Our sexual choices, behaviour and expression are connected with and influenced by the spaces we inhabit, be they physical, mental, online, interpersonal, conceptual, and so on. As we have all experienced, a space can make us feel constricted or liberated, and sometimes even both at the same and at varying times. The combination of spaces that we may be occupying in the moment, as well as those we have in the past, predisposes us to act, feel and experience our sexuality in different ways. Though this combination is unique and changing for each of us, there are also experiences that are common on account of gender, class, and other markers of social advantage or disadvantage that we might share.
In a fascinating and politically insightful interview with Shikha Aleya, journalist, author and researcher Sameera Khan uncovers the nuances of taking pleasure in as well as laying claim to the public (as in the public, not just public space), and the consequences, both positive and negative, thereof. Sameera also sharply draws our attention to three recent sites of crisis that have unfolded in the public space, right in front of our eyes, where certain people and spaces were made visible and others rendered invisible.
The idea of sexuality, especially its public expression, has always been mired in taboo. Shruti Arora investigates the lingering colonial mentality behind the vilification of sex in public, and the role of the police as an enforcer of dominant power structures. Taking us through a mini-history lesson, Shruti traces the origins and the logic of the institution of the men with lathis (batons) who harass lovers in parks and other such places.
Turning the idea of space on its head, Tanvi Chattoraj posits a construction not of a park or a house or a slum as being a space, but of women as spaces. Drawing a parallel between the Bharat Mata of the 19th century and the Bollywood heroine of the 21st, Tanvi shows how women are spaces manufactured by men for men’s own comfort, but have no active agency in that space themselves.

What to produce: List the five adjectives that the first sentence of the text on space and sexuality uses to describe the spaces we inhabit.

Data below:
minimum of the molecule's, which lies 0.14 eV under the path's start.", "over_the_free_gas_and_the_bare_film_eV": {"before the top": {"r²SCAN+rVV10": -0.47, "r²SCAN": -0.31, "rev-vdW-DF2": -0.43, "PBE0-D3(BJ)": -0.44}, "top": {"r²SCAN+rVV10": 1.18, "r²SCAN": 1.38, "rev-vdW-DF2": 1.16, "PBE0-D3(BJ)": 1.29}, "products": {"r²SCAN+rVV10": -1.15, "r²SCAN": -1.06, "rev-vdW-DF2": -1.07, "PBE0-D3(BJ)": -0.99}}, "barrier_eV": {"r²SCAN+rVV10": 1.65, "r²SCAN": 1.7, "rev-vdW-DF2": 1.58, "PBE0-D3(BJ)": 1.74}, "r²SCAN+rVV10": {"zero-point_energies_to_add_eV": {"before the top": 0.05, "top": -0.05, "products": -0.16}, "top's_imaginary_wavenumber_with_the_rest_of_the_film_held_per_cm": 1108, "bare_film": {"M's_neighbours_Å": "H 1.50, N 1.76, C 1.87, C 1.87", "X's_neighbours_Å": "Si 1.50", "distances_Å": {"M–X": 1.5}, "Bader_charges": {"M": 2.83, "X": -0.68}, "gap_at_Γ_eV": {"r²SCAN+rVV10": 3.94, "PBE0-D3(BJ)": 5.49}}, "before the top": {"distances_Å": {"M–X": 1.5, "M–Y": 4.11, "Y–H": 0.97, "X–H": 3.17}, "Bader_charges": {"M": 2.84, "X": -0.68, "Y": -1.24, "H": 0.62}, "Y's_neighbours_Å": "H 0.97, H 0.97", "gap_at_Γ_eV": {"r²SCAN+rVV10": 3.93, "PBE0-D3(BJ)": 5.5}}, "top": {"distances_Å": {"M–X": 1.81, "M–Y": 1.92, "Y–H": 1.16, "X–H": 1.07}, "Bader_charges": {"M": 2.88, "X": -0.54, "Y": -1.36, "H": 0.48}, "gap_at_Γ_eV": {"r²SCAN+rVV10": 3.94, "PBE0-D3(BJ)": 5.5}}, "products": {"distances_Å": {"M–Y": 1.66}, "Bader_charges": {"M": 2.99, "Y": -1.45}, "Y's_neighbours_Å": "H 0.97, Si 1.66", "gap_at_Γ_eV": {"r²SCAN+rVV10": 3.93, "PBE0-D3(BJ)": 5.49}}, "atoms_about_M_at_the_top_Å": "Si(M) 0.00 0.00 0.00; N -1.12 -0.51 1.29; H(X) 1.70 0.01 -0.62; C -0.89 0.07 -1.64; C 0.33 1.81 0.50; O(Y) 0.84 -1.72 0.12; H(H) 1.65 -0.99 -0.25; H -0.16 0.72 -2.16; H -0.89 -0.92 -2.12; H 0.87 -2.13 1.02; Si -2.39 0.68 1.46; H 1.84 0.06 2.26; Si 0.17 1.85 2.32; H 2.56 1.40 -1.45; Si 1.83 2.86 0.12; H 2.16 -0.35 -2.68; N 2.32 2.39 -1.44; H -1.22 -3.52 0.33; N 0.29 -2.48 2.96; H 2.16 -3.50 -0.97", "rates": {"25 °C": {"log10_prefactor_per_s": 13.4, "log10_rate_once_there_per_s": -14.6, "log10_rate_at_1_bar_per_s": -14.6, "its_range_over_the_methods": [-17.1, -13.6], "free_energy_of_reaction_eV": -1.18}, "400 °C": {"log10_prefactor_per_s": 12.1, "log10_rate_once_there_per_s": -0.3, "log10_rate_at_1_bar_per_s": -3.2, "its_range_over_the_methods": [-4.7, -3.0], "free_energy_of_reaction_eV": -1.09}, "900 °C": {"log10_prefactor_per_s": 11.6, "log10_rate_once_there_per_s": 4.5, "log10_rate_at_1_bar_per_s": 0.5, "its_range_over_the_methods": [-0.3, 0.7], "free_energy_of_reaction_eV": -1.02}}}}, {"cell": 1, "atoms_M_and_X": [7, 95], "chosen_for": "being typical", "outcome": "The path has one saddle. The barrier counts from another minimum of the molecule's, which lies 0.03 eV under the path's start.", "over_the_free_gas_and_the_bare_film_eV": {"before the top": {"r²SCAN+rVV10": -0.47, "r²SCAN": -0.32, "rev-vdW-DF2": -0.43, "PBE0-D3(BJ)": -0.44}, "top": {"r²SCAN+rVV10": 1.46, "r²SCAN": 1.64, "rev-vdW-DF2": 1.49, "PBE0-D3(BJ)": 1.58}, "products": {"r²SCAN+rVV10": -1.11, "r²SCAN": -1.02, "rev-vdW-DF2": -1.02, "PBE0-D3(BJ)": -0.95}}, "barrier_eV": {"r²SCAN+rVV10": 1.93, "r²SCAN": 1.96, "rev-vdW-DF2": 1.92, "PBE0-D3(BJ)": 2.02}, "r²SCAN+rVV10": {"zero-point_energies_to_add_eV": {"before the top": 0.05, "top": -0.04, "products": -0.15}, "top's_imaginary_wavenumber_with_the_rest_of_the_film_held_per_cm": 1092, "bare_film": {"M's_neighbours_Å": "H 1.50, N 1.81, C 1.90, C 1.92", "X's_neighbours_Å": "Si 1.50", "distances_Å": {"M–X": 1.5}, "Bader_charges": {"M": 2.77, "X": -0.67}, "gap_at_Γ_eV": {"r²SCAN+rVV10": 3.94, "PBE0-D3(BJ)": 5.49}}, "before the top": {"distances_Å": {"M–X": 1.5, "M–Y": 4.36, "Y–H": 0.97, "X–H": 5.11}, "Bader_charges": {"M": 2.77, "X": -0.67, "Y": -1.24, "H": 0.61}, "Y's_neighbours_Å": "H 0.97, H 0.97", "gap_at_Γ_eV": {"r²SCAN+rVV10": 3.93, "PBE0-D3(BJ)": 5.5}}, "top": {"distances_Å": {"M–X": 1.77, "M–Y": 1.95, "Y–H": 1.29, "X–H": 0.96}, "Bader_charges": {"M": 2.84, "X": -0.46, "Y": -1.34, "H": 0.37}, "gap_at_Γ_eV": {"r²SCAN+rVV10": 3.95, "PBE0-D3(BJ)": 5.52}}, "products": {"distances_Å": {"M–Y": 1.66}, "Bader_charges": {"M": 2.93, "Y": -1.44}, "Y's_neighbours_Å": "H 0.97, Si 1.66", "gap_at_Γ_eV": {"r²SCAN+rVV10": 3.96, "PBE0-D3(BJ)": 5.52}}, "atoms_about_M_at_the_top_Å": "Si(M) 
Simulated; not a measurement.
{"formula": "La3Mo2O10", "space_group": "P1", "property": "surface energy and band edges", "of": {"face": "(0 0 1)", "terminations": ["O, with Mo at 0.33 Å and 2 O at 0.77 Å beneath it as cut", "O, with La at 0.30 Å beneath it as cut"]}, "method": {"name": "r²SCAN+U (U = 2.7 eV on Mo) on a slab", "program": "dft"}, "notes": ["Those differ slightly, which adds to the error of any difference between the runs, and can by itself fail a check.", "The cut breaks 12.1 La–O (2.41 to 2.78 Å) and 3.0 Mo–O (1.78 Å) bonds per nm², for the two new faces together.", "The slab's two sides differ, so its energy and stress are their means, and any pair of numbers is in the order of the terminations.", "With a U, the d or f electrons at a face may have several states, and no other was sought.", "The slab is bare and stoichiometric. A learned potential (PET-OMat) chose its cut.", "The remaining notes are on the crystal's structure and ground state.", "The gap in r²SCAN+U may be too narrow, but a U on Mo or W can also open a gap in a crystal that is really a metal.", "r²SCAN+U can choose the wrong magnetic order, or give one to a crystal that really has none.", "A U can give moments to a compound with one d electron that really has none, as it does the metal SrVO₃, and VO₂, whose ions really pair."], "caution": "Some of these results are doubtful; see the notes after them.", "structure": {"cell": {"a": 5.535, "b": 6.473, "c": 7.043, "alpha": 83.47, "beta": 67.57, "gamma": 67.51}, "sites": [["La", "1a", 0, 0, 0], ["La", "1a", 0.241, 0.4242, 0.2129], ["La", "1a", 0.6198, 0.2162, 0.5927], ["Mo", "1a", 0.439, 0.853, 0.3789], ["Mo", "1a", 0.8017, 0.568, 0.8275], ["O", "1a", 0.106, 0.378, 0.8888], ["O", "1a", 0.1173, 0.0573, 0.3198], ["O", "1a", 0.3616, 0.951, 0.6387], ["O", "1a", 0.3872, 0.5741, 0.4346], ["O", "1a", 0.4366, 0.7033, 0.011], ["O", "1a", 0.5784, 0.1289, 0.2955], ["O", "1a", 0.6661, 0.2959, 0.901], ["O", "1a", 0.8083, 0.7141, 0.1943], ["O", "1a", 0.8521, 0.4982, 0.5742], ["O", "1a", 0.8555, 0.8284, 0.7761]], "relaxed_in": "r²SCAN+U (U = 2.7 eV on Mo)", "starting_structure": "a calculated one from the Alexandria database", "slab": {"atoms": 45, "thickness_A": 19.5, "surface_cell": {"a": 5.54, "b": 6.47, "gamma": 67.5}}}, "values": {"mean_surface_energy_J_per_m2": null, "ionisation_energy_eV": null, "electron_affinity_eV": null}, "ground_state": {"method": "r²SCAN+U", "program": "dft", "energy_above_hull_meV_per_atom": 47, "magnetic_order": "ferromagnetic", "kind_of_order_is_decided_in_this_method": false}, "notes_on_the_results": {"notes": ["As cut, the slab has an electric field inside, from a polar cut or from charge that passes between its sides, and it wasn't relaxed. Another termination of this face needn't have one. Such a field tilts a slab's levels, and makes its energy depend on its thickness. So its figures are unreliable, and none is given as a value.", "The remaining notes are on the crystal's structure and ground state.", "Learned potentials relaxed some other structures of this formula and put them higher, and DFT didn't calculate them, so one may still be lower.", "The magnetic order is undecided, since the lowest states are too close to rank with confidence.", "The gap depends on the order: in r²SCAN+U and on the same k-points, another state, with opposed spins and no net moment, has a gap that is 0.07 eV wider."], "on_the_method": {"known_error": "None applies, since it gives no value."}}, "run_times": {"this_property": ["The learned potential PET-OMat, first guess at the structure, which DFT may not use (15 atoms): 10 s on 4 vCPUs (AMD EPYC).", "The learned potential PET-OMat, screening and relaxations of candidate slabs, 5 runs (at most 96 atoms): from 2.6 min (1 face) to 11 min (17 faces) on 16 vCPUs (AMD EPYC), summing to 22 min.", "r²SCAN+U single point, 21 runs (spin-polarised): from 15 s (15 atoms, 64 k-points) to 9.9 min (150 atoms, 12 k-points, cell with vacuum) on 16 vCPUs (AMD EPYC), summing to 57 min.", "r²SCAN+U single point, 3 runs (spin-polarised, cell with vacuum): from 27 min (75 atoms, 72 k-points) to 2.7 h (150 atoms, 40 k-points) on 32 vCPUs, summing to 3.7 h.", "r²SCAN+U single point, 4 runs (spin-polarised, cell with vacuum): from 13 min (45 atoms, 80 k-points) to 69 min (90 atoms, 54 k-points) on 32 vCPUs, summing to 2.1 h.", "r²SCAN+U single point, 3 runs (spin-polarised, cell with vacuum): from 5.0 min (45 atoms, 12 k-points) to 42 min (75 atoms, 12 k-points) on 16 vCPUs (AMD EPYC), summing to 56 min.", "r²SCAN+U relaxation in a fixed cell (60 atoms, 6 k-points, spin-polarised, cell with vacuum, 9 steps): 20 min on 16 vCPUs (AMD EPYC).", "r²SCAN+U relaxation in a fixed cell, 4 runs (spin-polarised): from 40 s (15 atoms, 64 k-points, 9 steps) to 11 min (90 atoms, 6 k-points, cell with vacuum, 12 steps) on 16 vCPUs (AMD EPYC), summing to 19 min.", "r²SCAN+U relaxation in a fixed cell (150 atoms, 6 k-points, spin-polarised, cell with vacuum, 9 steps): 11 min on 32 vCPUs (AMD EPYC).", "r²SCAN+U single point with band energies, 2 runs (bands at 17 k-points, spin-polarised, cell with vacuum): 7.1 min (90 atoms, 15 k-points) and 18 min (150 atoms, 12 k-points) on 16 vCPUs (AMD EPYC).", "r²SCAN+U single point with band energies (15 atoms, 36 k-points, bands at 1 k-point, spin-polarised): 32 s on 4 vCPUs (AMD EPYC).", "HSE06 single point with band energies (15 atoms, 36 k-points, bands at 4 k-points, spin-polarised): 77 s on 16 vCPUs (AMD EPYC).", "PBEsol+U single point, 2 runs (15 atoms, 12 k-points, spin-polarised): 12 to 13 s each on 4 vCPUs (AMD EPYC).", "PBEsol+U search for the lowest filling of the orbitals (15 atoms, 12 k-points, spin-polarised, light settings): 62 s on 4 vCPUs (AMD EPYC).", "HSE06 single point with band energies (15 atoms, 36 k-points, bands at 4 k-points, spin-polarised): 5.5 min on 16 vCPUs (AMD EPYC).", "HSE06 single point, unfinished (60 atoms, 6 k-points, spin-polarised, cell with vacuum): 13 h on 16 vCPUs (AMD EPYC).", "Together these used 448 vCPU-hours.", "These runs were for 6 cuts of its faces together."]}}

Result of the task:
- physical
- mental
- online
- interpersonal
- conceptual